- WHAT THE EXERCISE ASKS -
Using the passage on Gautama Buddha's religion, answer these:
1. What did he insist that the monks be?
2. On what did he insist rather than ritual purity?
3. Into which two groups did he categorize people?

- PROVIDED TEXT -

******************************

1. GAUTAMA BUDDHA'S REVOLUTIONARY RELIGION
Gautama Buddha broke several conventions in his life. The religion propounded by him did not approve the practice of caste hierarchy. He did not support the Brahmanical Hindu religion. He did not think that soul existed as an independent entity to which karma was attached. He did not approve animal killing, and he insisted on the monks to be wholly celibate. His insistence on morals and ethics, not on ritual purity, was something revolutionary at that time in India. He insisted that everyone should work out his or her salvation on his or her own. Help from others is of no avail in this regard, he declared. However, his categorization of people into two groups, monks and the laity, and declaration that the monks had the chance of attaining nirvana sooner than the laity, established a two-tier system, even when the caste hierarchy was removed.

******************************

- STORED DATA -
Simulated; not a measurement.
{"formula": "CaPb2SnS4", "space_group": "P2/m", "property": "effective masses", "method": {"name": "r²SCAN+rVV10 without spin–orbit coupling or phonons, as the bare bands' conductivity masses, averaged over each edge's carriers at 300 K", "program": "The DFT code and BoltzTraP2 26.3.1", "known_error": "In our tests on two lead chalcogenides, of whose gaps spin–orbit coupling takes much, masses without it were about four times the measured ones or more."}, "notes": ["A carrier's mass is the harmonic mean over directions.", "The distance to the next band is the least at one k-point, among the states within 0.1 eV of the edge.", "Coordinates of k are in the reciprocal axes of the conventional cell.", "The remaining notes are on the crystal's structure and ground state.", "Without spin–orbit coupling, the gap in r²SCAN+rVV10 of a compound of Pb, Bi or Po can be far wider than the real one, as it is in PbTe and Bi₂Te₃.", "With spin–orbit coupling a gap in r²SCAN+rVV10 is usually too narrow, so it needn't be nearer the real one than the gap without."], "caution": "Some of these results are doubtful; see the notes after them.", "values": {"electron_mass_mₑ": 0.16, "electron_masses_by_direction_mₑ": {"along b": 0.098, "along [101]": 0.14, "along [10−1]": 0.64}, "electron_density_of_states_mass_mₑ": 0.21, "effective_density_of_conduction_states_at_300_K_per_cm3": 2.4e+18, "conduction_bottom_at": "zone-boundary point k = (0.5, 0.5, −0.5)", "distance_to_the_next_conduction_band_eV": 0.23, "hole_mass_mₑ": 0.098, "hole_masses_by_direction_mₑ": {"along [101]": 0.091, "along b": 0.1, "along [10−1]": 0.1}, "hole_density_of_states_mass_mₑ": 0.09, "effective_density_of_valence_states_at_300_K_per_cm3": 6.8e+17, "valence_top_at": "Γ", "distance_to_the_next_valence_band_eV": 2.39}, "structure": {"cell": {"a": 7.165, "b": 4.122, "c": 7.165, "beta": 109.32}, "sites": [["Ca", "1a", 0, 0, 0], ["Pb", "1f", 0, 0.5, 0.5], ["Pb", "1g", 0.5, 0, 0.5], ["Sn", "1e", 0.5, 0.5, 0], ["S", "2m", 0.2502, 0, 0.7618], ["S", "2n", 0.2422, 0.5, 0.2359]], "relaxed_in": "r²SCAN+rVV10", "starting_structure": "a calculated one from the Alexandria database"}, "ground_state": {"method": "r²SCAN+rVV10", "program": "dft", "energy_above_hull_meV_per_atom": 37, "magnetic_order": "none"}, "notes_on_the_results": {"notes": ["Spin–orbit coupling, which is left out, takes much of HSE06's gap, so the real masses may be far from these, and even several times lighter.", "Spin–orbit coupling may invert these bands, which would make these masses false."]}, "run_times": {"this_property": ["r²SCAN+rVV10 single point with band energies, 6 runs (8 atoms, 120 k-points): from 7 s (bands at 78 k-points) to 16 s (bands at 183 k-points) on 16 vCPUs (Intel Xeon), summing to 55 s.", "BoltzTraP2, band interpolation and Boltzmann transport (8 atoms, 3 bands, 592 irreducible k-points): 22 s on 4 vCPUs (Intel Xeon).", "Together these used 16 vCPU-minutes."]}}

******************************

- TASK OUTPUT -
1. Wholly celibate.
2. Morals and ethics.
3. Monks and the laity.